** How to complete this task **
In the passage on the shock funnel and the adjoint WENO3 method:
(a) What constant value does p take in the shock funnel?
(b) At what time T are the end data given in Fig. 1?
(c) What boundary conditions are taken at a and b?

The area that is not occupied by the classical characteristics is called shock funnel. It is represented by the grey-coloured triangle in Fig. 1. In this region, p takes the constant value zero. The adjoint remains constant along the classical backwards characteristics outside this region. Hence, the reversible solution p is given by

$$\begin{aligned} p(0,x) = {\left\{ \begin{array}{ll} \quad 1 &{} , x<-\frac{1}{2}, \\ \quad 0 &{} , -\frac{1}{2} \le x \le \frac{1}{2}, \\ \,- 1 &{} , \frac{1}{2}<x. \end{array}\right. } \end{aligned}$$

(11)

Fig. 1

Construction of the reversible solution p(t, x) from the end data \(p^T(x)\) at \(T=0.5\). The shock funnel region is accentuated as grey-colored triangle

3 Discrete adjoint WENO3 method

In order to discretize (4) in space, we now consider solutions with compact support [a, b] for the entire time interval [0, T] and take \(y(a)=y(b)=0\) as boundary conditions. Thus, using as many stencil points outside as needed and the compactness of the solution, the implementation of the zero boundary condition does not bear any difficulty. The interval [a, b] is partitioned into subintervals \([x_{j-1/2},x_{j+1/2}]\) of the same size \(\Delta x\) and with midpoints \(x_{j}\) for \(j=1,\ldots ,N\). Setting \({\varvec{u}}_{0}:=(u_0(x_1),\ldots ,u_0(x_N))^{\mathsf{T}}\) and defining spatial approximations \({\varvec{y}}(t):=(y_1(t),\ldots .,y_N(t))^{\mathsf{T}}\) with \(y_j(t) \approx y(t,x_j)\), a spatial semi-discretization of (4) reads

$$\begin{aligned} {\varvec{y}}'(t) = -F_{\Delta x} ({\varvec{y}}(t)), \quad {\varvec{y}}(0) = {\varvec{u}}_{0} \in {\mathbb {R}}^N, \end{aligned}$$

(12)

** Given information **
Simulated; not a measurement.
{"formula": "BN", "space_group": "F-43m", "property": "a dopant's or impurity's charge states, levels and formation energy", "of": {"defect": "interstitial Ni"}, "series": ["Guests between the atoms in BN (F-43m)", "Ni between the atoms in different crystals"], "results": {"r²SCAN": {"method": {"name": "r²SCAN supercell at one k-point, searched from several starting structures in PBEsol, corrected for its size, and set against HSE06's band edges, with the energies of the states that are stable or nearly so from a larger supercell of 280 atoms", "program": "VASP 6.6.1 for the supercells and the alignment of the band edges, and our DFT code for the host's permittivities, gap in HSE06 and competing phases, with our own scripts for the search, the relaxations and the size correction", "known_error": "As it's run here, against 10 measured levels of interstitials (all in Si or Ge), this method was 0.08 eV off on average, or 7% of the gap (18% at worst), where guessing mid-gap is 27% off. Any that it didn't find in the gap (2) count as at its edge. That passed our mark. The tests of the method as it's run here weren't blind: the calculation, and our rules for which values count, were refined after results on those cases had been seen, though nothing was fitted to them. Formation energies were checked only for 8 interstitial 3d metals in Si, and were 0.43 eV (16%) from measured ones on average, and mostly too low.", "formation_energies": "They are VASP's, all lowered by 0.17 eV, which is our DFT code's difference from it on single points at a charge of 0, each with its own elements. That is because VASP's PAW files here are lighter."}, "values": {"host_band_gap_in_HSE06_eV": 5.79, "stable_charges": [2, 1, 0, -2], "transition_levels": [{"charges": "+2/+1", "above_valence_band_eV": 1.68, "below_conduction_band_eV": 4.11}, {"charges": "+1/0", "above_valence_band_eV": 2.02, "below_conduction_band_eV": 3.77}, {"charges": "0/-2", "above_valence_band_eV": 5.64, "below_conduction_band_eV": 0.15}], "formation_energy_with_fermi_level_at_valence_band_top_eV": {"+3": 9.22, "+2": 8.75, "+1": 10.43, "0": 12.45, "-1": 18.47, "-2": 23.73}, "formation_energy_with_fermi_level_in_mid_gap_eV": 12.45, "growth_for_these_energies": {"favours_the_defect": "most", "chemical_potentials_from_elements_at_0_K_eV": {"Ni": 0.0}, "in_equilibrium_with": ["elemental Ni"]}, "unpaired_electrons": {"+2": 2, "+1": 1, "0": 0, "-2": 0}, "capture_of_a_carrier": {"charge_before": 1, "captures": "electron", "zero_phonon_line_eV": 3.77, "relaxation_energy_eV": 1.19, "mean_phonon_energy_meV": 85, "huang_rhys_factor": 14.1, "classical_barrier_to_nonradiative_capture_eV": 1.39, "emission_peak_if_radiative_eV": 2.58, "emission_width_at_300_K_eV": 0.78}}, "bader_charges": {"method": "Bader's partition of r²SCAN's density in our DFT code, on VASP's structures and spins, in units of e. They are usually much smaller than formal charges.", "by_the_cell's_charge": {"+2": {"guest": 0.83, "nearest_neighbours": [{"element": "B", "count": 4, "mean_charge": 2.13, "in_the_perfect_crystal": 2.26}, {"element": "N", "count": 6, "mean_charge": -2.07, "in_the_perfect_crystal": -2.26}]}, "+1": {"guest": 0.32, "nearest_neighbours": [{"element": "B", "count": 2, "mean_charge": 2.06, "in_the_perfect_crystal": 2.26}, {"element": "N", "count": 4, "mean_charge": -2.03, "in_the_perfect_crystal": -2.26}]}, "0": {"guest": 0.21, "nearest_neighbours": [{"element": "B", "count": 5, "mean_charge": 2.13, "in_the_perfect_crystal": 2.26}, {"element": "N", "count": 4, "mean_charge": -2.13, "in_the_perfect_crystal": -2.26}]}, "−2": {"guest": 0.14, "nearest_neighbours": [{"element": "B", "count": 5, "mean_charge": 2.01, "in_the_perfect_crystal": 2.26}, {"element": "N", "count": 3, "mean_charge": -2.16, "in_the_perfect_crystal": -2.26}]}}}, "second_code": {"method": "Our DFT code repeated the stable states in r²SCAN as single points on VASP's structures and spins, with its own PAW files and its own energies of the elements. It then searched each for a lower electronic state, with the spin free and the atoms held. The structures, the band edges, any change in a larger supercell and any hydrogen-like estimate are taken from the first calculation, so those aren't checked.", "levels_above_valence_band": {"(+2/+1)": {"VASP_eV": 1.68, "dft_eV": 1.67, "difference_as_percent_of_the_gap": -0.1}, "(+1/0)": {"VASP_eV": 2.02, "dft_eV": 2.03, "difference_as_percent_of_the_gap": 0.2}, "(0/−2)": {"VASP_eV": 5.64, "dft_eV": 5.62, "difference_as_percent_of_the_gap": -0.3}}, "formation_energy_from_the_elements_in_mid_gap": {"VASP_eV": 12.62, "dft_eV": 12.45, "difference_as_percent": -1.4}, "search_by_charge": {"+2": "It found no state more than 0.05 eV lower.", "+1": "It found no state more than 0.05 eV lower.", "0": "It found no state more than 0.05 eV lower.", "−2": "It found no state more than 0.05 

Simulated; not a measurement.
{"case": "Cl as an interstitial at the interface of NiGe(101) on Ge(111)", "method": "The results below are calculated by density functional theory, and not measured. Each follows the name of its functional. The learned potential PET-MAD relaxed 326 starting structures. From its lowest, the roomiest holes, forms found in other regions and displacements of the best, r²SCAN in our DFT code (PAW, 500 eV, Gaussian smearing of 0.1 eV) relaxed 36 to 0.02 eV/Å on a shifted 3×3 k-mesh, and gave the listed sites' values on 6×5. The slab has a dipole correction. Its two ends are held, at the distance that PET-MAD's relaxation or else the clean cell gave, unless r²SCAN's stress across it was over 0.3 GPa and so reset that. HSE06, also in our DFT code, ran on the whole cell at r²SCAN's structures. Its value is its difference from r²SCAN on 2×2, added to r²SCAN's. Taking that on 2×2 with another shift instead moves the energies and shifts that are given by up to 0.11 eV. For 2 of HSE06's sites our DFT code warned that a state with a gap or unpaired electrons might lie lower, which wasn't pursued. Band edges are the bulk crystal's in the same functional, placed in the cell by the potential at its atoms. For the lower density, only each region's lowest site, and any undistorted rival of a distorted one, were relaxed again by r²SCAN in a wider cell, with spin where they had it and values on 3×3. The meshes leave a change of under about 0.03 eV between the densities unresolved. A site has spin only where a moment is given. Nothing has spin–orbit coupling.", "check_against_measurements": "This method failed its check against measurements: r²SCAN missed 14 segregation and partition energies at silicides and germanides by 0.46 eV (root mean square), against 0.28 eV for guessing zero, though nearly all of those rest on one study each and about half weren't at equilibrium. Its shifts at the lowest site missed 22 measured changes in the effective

** Response to the task **
(a) Zero.
(b) T = 0.5.
(c) y(a) = y(b) = 0.